Two: Although we have all heard the tales of youthful woe before, there is something fascinating about the fact that even when we tell these stories from a personal point of view, we use the same language.

Maybe that’s just what happens when people tell stories: language is limited, storytelling is learned, so of course when we translate our lives into narratives there will be some overlap…Or maybe it’s that suburbia really has replicated itself as an “experience,” reproducing similar life lines, isolation, community, whatever irregardless of actual Place.

Dunno. Now I’m just inspired to make a word cloud or chart out of personal narratives of Ex-Suburban Teens to see what patterns form. Comparing only a recent narrative I wrote with Kunstler’s, we can expect to see a lot of references to cars, drivers licenses, rock and roll, basement hideaways, and waiting.

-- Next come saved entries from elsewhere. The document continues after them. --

DFT results

1. ZrHfO4 (zirconium hafnium oxide) [R-3m, no. 166]: PBE volume 11.0 Å³/atom
2. Mg3Zn2O5 (magnesium zinc oxide) [C2/m, no. 12], +3% [001] uniaxial strain: PBEsol volume 9.7 Å³/atom
3. Fe-Co-Au compound FeCo2Au4 [R-3m, no. 166]: PBE theoretical band gap Eg 0.00 eV
4. Rh-Sn compound RhSn [P63/mmc, no. 194]: PBEsol D(E) averaged from about 0.2 eV below to about 0.2 eV above EF 0.373 states/eV per atom, average Fermi velocity 7.716 10⁵ m/s, direction-averaged Drude plasma frequency 6.127 eV, ωp (basal plane) 6.904 eV, ωp ∥ c 4.157 eV, (ρλ)_avg over directions 11.42 10⁻¹⁶ Ω m²
5. Pt4GeSi3 [Pm, no. 6]: revPBE formation energy from the elements -0.58 eV atom⁻¹
6. tetragonal InTe [I4/mcm], +4.5% shear strain between [001] and [100]: PBE energy relative to the unstrained structure 2.449 meV/atom, shear component of the stress tensor 0.521 GPa
7. La3NbO7 (lanthanum niobium oxide) [Cmcm, no. 63], (001) plane strained biaxially by +2%: HSE06 theoretical band gap Eg 4.29 eV [experimental value: unstrained La3NbO7 (phase not stated): band gap = 3.9 eV (powder)]
8. W-Ta-Al compound WTaAl6 [C2/m, no. 12]: WC D(E) averaged from about 0.2 eV below to about 0.2 eV above EF 0.408 states/eV per atom
9. BiSbSTe2, sheet: r2SCAN (remark: doubtful) E_vac − E_CBM 4.33 eV
10. Nb2SnO6 (niobium tin oxide) [P-3m1, no. 164], cell parameters taken from Nb2TiO6: PBEsol (remark: doubtful) D(E) averaged from about 0.2 eV below to about 0.2 eV above EF 0.246 states/eV per atom
11. HfTe2 [P-3m1]: LDA lowest optical-branch frequency at the BZ center (negative for an imaginary mode) 105.9 cm-1
12. TiSrB4C4 [P4/m, no. 83], cell parameters taken from SrZrB4C4: PBEsol theoretical band gap Eg 0.00 eV
13. smithsonite (zinc carbonate), +1.5% [1-100] uniaxial strain: LDA volume 9.1 Å³/atom [experimental value: unstrained ZnCO3 (R-3c): volume = 9.39 Å³/atom (diffraction)]
14. SrHfP2 [R-3m], at 2 GPa: SevenNet-l3i5 (machine-learned potential) (remark: without LO-TO splitting) highest optical phonon frequency at Γ 309 cm-1
15. MoRuSi (molybdenum ruthenium silicide) [F-43m, no. 216]: MACE-MPA-0 (machine-learned potential) formation energy from the elements -0.20 eV atom⁻¹
16. CoNi4Si10 (cobalt nickel silicide) [R-3m, no. 166], (0001) plane strained biaxially by +1.2%: LDA cell parameter a 3.817 Å, cell parameter along the c axis 45.88 Å, calculated density 4.944 g/cm3, nearest-neighbor distance averaged over all atoms 2.297 Å, min. Ni–1NN distance 2.294 Å, longest Ni bond length in the first coordination shell 2.354 Å
17. CoNi3Si4 [Pm]: PBEsol volume 11.7 Å³/atom
18. MnCdSSe [Cm, no. 8]: r2SCAN net magnetization 0.00 μB per atom
19. Sn2S3Se, two-dimensional structure, +6% uniaxial strain along the shortest lattice vector, other dimensions fixed: r2SCAN ionization energy 6.95 eV
20. w-BN [P63mc], -0.8% biaxial strain in the (10-10) plane: r²SCAN+D3(BJ)-ATM lowest optical-branch frequency at the BZ center (negative for an imaginary mode) 488.9 cm-1, average electronic part of the relative permittivity 4.441 [experimental value: unstrained BN (zincblende, F-43m): electronic permittivity = 4.5]
21. ZnCdSSe [P3m1, no. 156], +3.6% [0001] uniaxial strain: LDA energy relative to the unstrained structure 8.905 meV/atom, longitudinal stress in uniaxial tension (+) or compression (−) 3.576 GPa
22. Ba2LaRuO6 (barium lanthanum ruthenium oxide) [P-1, no. 2]: r2SCAN formation energy from the elements -2.71 eV atom⁻¹
23. ScAl3O6 (scandium aluminum oxide) [Cm, no. 8]: WC (remark: doubtful) me* 1.07 m₀
24. Zr-V-Au compound Zr2V3Au3 [P63/mcm, no. 193]: PBE net magnetization 0.00 μB per atom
When the (010) CaLaAgTe3 surface (P21/m) (8.7-Å-thick slab) is calculated with HSE12s, the calculated band gap is 1.69 eV.
When the (100) Ga3NP2 surface (I-4m2) (3.6-Å-thick slab) is calculated with PBEsol+D3 (remark: doubtful: it includes the strain energy of another functional's geometry), the surface energy is 0.90 J/m².
We ran DFT (r2SCAN) on Sr8Cd2In2Sn3Si (Fmm2) and found that its volume is 34.7 Å³ per atom.
We ran PET-OMat-S (machine-learned potential) on CoPtCu (I4mm) and found that its bulk modulus is 180 GPa.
Q: What does DFT (r2SCAN) give for Ca<sub>2</sub>GaRuO<sub>6</sub> in P2<sub>1</sub>/c?
A: The Ca RMS displacement per axis at 0 K is 0.048 Å, the Ga RMS displacement per axis at 0 K is 0.036 Å, the Ru RMS displacement per axis at 0 K is 0.029 Å and the O RMS displacement per axis at 0 K is 0.055 Å.

Q: What does DFT (r2SCAN) give for PrSbO<sub>4</sub> in P2<sub>1</sub>/c?
A: The Pr RMS displacement per axis at 0 K is 0.033 Å, the Sb RMS displacement per axis at 0 K is 0.028 Å and the O RMS displacement per axis at 0 K is 0.056 Å.

Task: estimate the DFT (r2SCAN) result for Cs3AuSi4 in Pmmn.
Answer: Cs RMS displacement per axis at 0 K 0.054 Å, Au RMS displacement per axis at 0 K 0.040 Å and Si RMS displacement per axis at 0 K 0.061 Å

Task: estimate the r²SCAN+U result for Co<sub>3</sub>TeO<sub>8</sub> in P6<sub>3</sub>mc.
Answer: Co RMS displacement per axis at 0 K 0.033 Å, Te RMS displacement per axis at 0 K 0.027 Å and O RMS displacement per axis at 0 K 0.049 Å

Task: estimate the r²SCAN+rVV10 result for La<sub>3</sub>Au<sub>3</sub>Bi<sub>4</sub> in I-43d.
Answer: La RMS displacement per axis at 0 K 0.037 Å, Au RMS displacement per axis at 0 K 0.037 Å and Bi RMS displacement per axis at 0 K 0.033 Å

Q: What does r²SCAN+U give for quadruple perovskite ErCu3Fe4O12?
A: The Er RMS displacement per axis at 0 K is 0.040 Å, the Cu RMS displacement per axis at 0 K is 0.036 Å, the Fe RMS displacement per axis at 0 K is 0.038 Å and the O RMS displacement per axis at 0 K is 0.054 Å.

Task: estimate the DFT (r2SCAN) result for NaZnP in P4/nmm.
Answer: Na RMS displacement per axis at 0 K 0.071 Å, Zn RMS displacement per axis at 0 K 0.048 Å and P RMS displacement per axis at 0 K 0.052 Å

Q: What does DFT (r2SCAN) give for CdZnSi<sub>2</sub>As<sub>4</sub> in I-4?
A: The Cd RMS displacement per axis at 0 K is 0.044 Å, the Zn RMS displacement per axis at 0 K is 0.049 Å, the Si RMS displacement per axis at 0 K is 0.048 Å and the As RMS displacement per axis at 0 K is 0.041 Å.

Task: estimate the DFT (r2SCAN) result for α-zinc metaphosphate.
Answer: Zn RMS displacement per axis at 0 K 0.043 Å, P RMS displacement per axis at 0 K 0.040 Å and O RMS displacement per axis at 0 K 0.058 Å

Task: estimate the r²SCAN+U result for Sr3MgCoO6 in C2/c.
Answer: Sr RMS displacement per axis at 0 K 0.037 Å, Mg RMS displacement per axis at 0 K 0.050 Å, Co RMS displacement per axis at 0 K 0.033 Å and O RMS displacement per axis at 0 K 0.056 Å

Q: What does r²SCAN+rVV10 give for CsTlY2S4 in P-6m2?
A: The Cs RMS displacement per axis at 0 K is 0.044 Å, the Tl RMS displacement per axis at 0 K is 0.045 Å, the Y RMS displacement per axis at 0 K is 0.040 Å and the S RMS displacement per axis at 0 K is 0.053 Å.

Q: What does DFT (r2SCAN) give for HfNi5 in F-43m?
A: The Hf RMS displacement per axis at 0 K is 0.030 Å and the Ni RMS displacement per axis at 0 K is 0.041 Å.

As a teenager I visited my old suburban chums back on Long Island from time to time and I did not envy their lot in life. By puberty, they had entered into a kind of coma. There was so little for them to do in Northwood, and hardly any worthwhile destination reachable by bike or foot, for now all the surrounding territory was composed of similar one-dimensional housing developments punctuated at intervals by equally boring shopping plazas. Since they had no public gathering places, teens congregated in furtive little holes — bedrooms and basements — to smoke pot and imitate the rock and roll bands who played on the radio. Otherwise, teen life there was reduced to waiting for that transforming moment of becoming a licensed driver.